Commissioners for the BCS conferences and Notre Dame athletic director Jack Swarbrick met in late March to discuss possible changes to the current postseason format in college football. Ideas have been thrown around, ranging from four-, eight- to 16-team playoffs, or a “plus-one” system, where the top two teams would meet for one final game after all the bowl games had been played.
What seems to be the most popular idea is a four-team playoff, where No. 1 and No. 4 would face off in a semifinal game, as would No. 2 and No. 3. After that, the winners would play for the national championship.
The LSU-Alabama rematch comes into play in Big 10 commissioner Jim Delaney comments from Wednesday. Delaney tossed around the idea of a four-team playoff, with the stipulation that only a conference champion could be a part of that playoff, provided that the conference champion is ranked in the top six.
In practical terms, No. 1 LSU would have played No. 10 Wisconsin, and No. 3 Oklahoma State would have played No. 5 Oregon, had the rules been limited to “you have to win your conference” this past season. But if what Delaney is proposing were in place, No. 2 Alabama and No. 3 Oklahoma State would have squared off in the semifinal, and LSU would have had a different rematch, this time against Oregon.
The national outrage over Alabama, which didn’t win its division or conference, getting into the national title game over Oklahoma State, which did win its conference, is what has fueled this talk. The problem is this may be a case of cutting off your nose to spite your face.
Let’s take, for example, last year’s Stanford University team. PAC-12 commissioner Larry Scott said in an interview in February that he supports the “conference champions only” model, where the top four highest-ranked teams that won their conference would play each other. Well, had either his preferred model or Delaney’s been in place last season, Stanford would have been left out of a four-team playoff despite the BCS formula thinking it was a top-four team. Try explaining that to a fan base of a member institution.
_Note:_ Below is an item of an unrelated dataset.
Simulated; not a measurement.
{"formula": "Rb2LiCrBr6", "space_group": "P-3m1", "property": "altermagnetism and spin splitting", "method": {"name": "r²SCAN+U+rVV10 (U = 1 eV on Cr)", "program": "dft", "known_error": "Its classing of a given order agreed with a second analysis for all 137 antiferromagnets in our tests, so it is as sure as the calculated order and structure."}, "notes": ["These values belong to the calculated collinear order, which may well not be the real one, and another order would have others.", "The remaining notes are on the crystal's structure and ground state.", "In our tests on five chlorides and bromides, the gap in r²SCAN with a U was up to 1.5 eV too narrow.", "r²SCAN+U+rVV10 can choose the wrong magnetic order, or give one to a crystal that really has none."], "values": {"is_altermagnet": false, "largest_spin_moment_within_a_sphere_μB": 2.9}, "structure": {"cell": {"a": 7.294, "c": 6.29}, "sites": [["Rb", "2d", "1/3", "2/3", 0.2646], ["Li", "1a", 0, 0, 0], ["Cr", "1b", 0, 0, 0.5], ["Br", "6i", 0.1626, 0.8374, 0.733]], "relaxed_in": "r²SCAN+U+rVV10 (U = 1 eV on Cr)", "starting_structure": "a calculated one, made by putting other elements into a structure from the Materials Project or the Crystallography Open Database and relaxing it with the learned potential PET-OMat"}, "ground_state": {"method": "r²SCAN+U+rVV10", "program": "dft", "energy_above_hull_meV_per_atom": 0, "magnetic_order": "antiferromagnetic"}, "notes_on_the_results": {"notes": ["In the calculated order, spins are opposed in all of the Cr–Cr pairs at 6.29 Å and in 2/3 at 7.29 Å. The real crystal's pattern can be another.", "It isn't an altermagnet, since a translation takes one spin's atoms to the other's, which makes the two spins' bands the same at every k-point. None of the orders that were searched is one."]}}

I understand the rest of the country is probably sick of seeing SEC teams win it all year after year, and having two SEC teams in the title game last season had to have been the ultimate slap in the face. But sooner or later, one of these proposed models is going to leave a Big-10 or PAC-12 team on the outside looking in. Do we alter the system again after that happens?
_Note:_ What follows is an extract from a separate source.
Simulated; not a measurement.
{"formula": "Na2AgMnCl5", "space_group": "Cmc2_1", "property": "altermagnetism and spin splitting", "method": {"name": "r²SCAN+U (U = 1.7 eV on Mn)", "program": "dft", "known_error": "Its classing of a given order agreed with a second analysis for all 137 antiferromagnets in our tests, so it is as sure as the calculated order and structure."}, "notes": ["These values belong to the calculated collinear order, which may well not be the real one, and another order would have others.", "The remaining notes are on the crystal's structure and ground state.", "In our tests on five chlorides and bromides, the gap in r²SCAN with a U was up to 1.5 eV too narrow.", "r²SCAN+U can choose the wrong magnetic order, or give one to a crystal that really has none."], "caution": "Some of these results are doubtful; see the notes after them.", "structure": {"cell": {"a": 3.831, "b": 16.116, "c": 13.787}, "sites": [["Na", "4a", 0, 0.0678, 0], ["Na", "4a", 0, 0.1427, 0.3907], ["Ag", "4a", 0, 0.4466, 0.2228], ["Mn", "4a", 0, 0.2456, 0.6244], ["Cl", "4a", 0, 0.0922, 0.5979], ["Cl", "4a", 0, 0.2472, 0.9895], ["Cl", "4a", 0, 0.269, 0.2481], ["Cl", "4a", 0, 0.3958, 0.6347], ["Cl", "4a", 0, 0.4867, 0.8865]], "relaxed_in": "r²SCAN+U (U = 1.7 eV on Mn)", "starting_structure": "a calculated one from the Alexandria database"}, "values": {"is_altermagnet": false, "largest_spin_moment_within_a_sphere_μB": 4.43, "best_other_order_less_best_altermagnet_meV_per_magnetic_atom": -0.3}, "ground_state": {"method": "r²SCAN+U", "program": "dft", "energy_above_hull_meV_per_atom": 37, "magnetic_order": "antiferromagnetic"}, "notes_on_the_results": {"notes": ["In the calculated order, spins are opposed in all of the Mn–Mn pairs at 3.83 Å. The real crystal's pattern can be another.", "It isn't an altermagnet, since a translation takes one spin's atoms to the other's, which makes the two spins' bands the same at every k-point. Of the orders that were searched, the best altermagnet lies within 0.5 meV per Mn of it, which is too close to rank. That compares the best order of each sort on the structure and k-points of the search's rougher runs, and so leaves out what each gains by relaxing."]}}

Futhermore, there’s the Notre Dame factor. As an independent, Notre Dame obviously doesn’t have the ability to win a conference championship. If they’re ranked in the final top four, do they get left out in a champions-only model, or are there special stipulations for the Fighting Irish? And if Notre Dame does get special stipulations, imagine the outrage of the Fighting Irish replacing one of the top four-ranked conference champions.
If you’re going to change the current model, keep it simple. No. 1 should face No. 4, and No. 2 should face No. 3. Let the best four teams play, not the best four teams that happened to win their conference. If you want to re-evaluate the system that determines the top four teams, that’s perfectly acceptable, too.
Is it the perfect model? No, but it’s the best one of all the ones being proposed.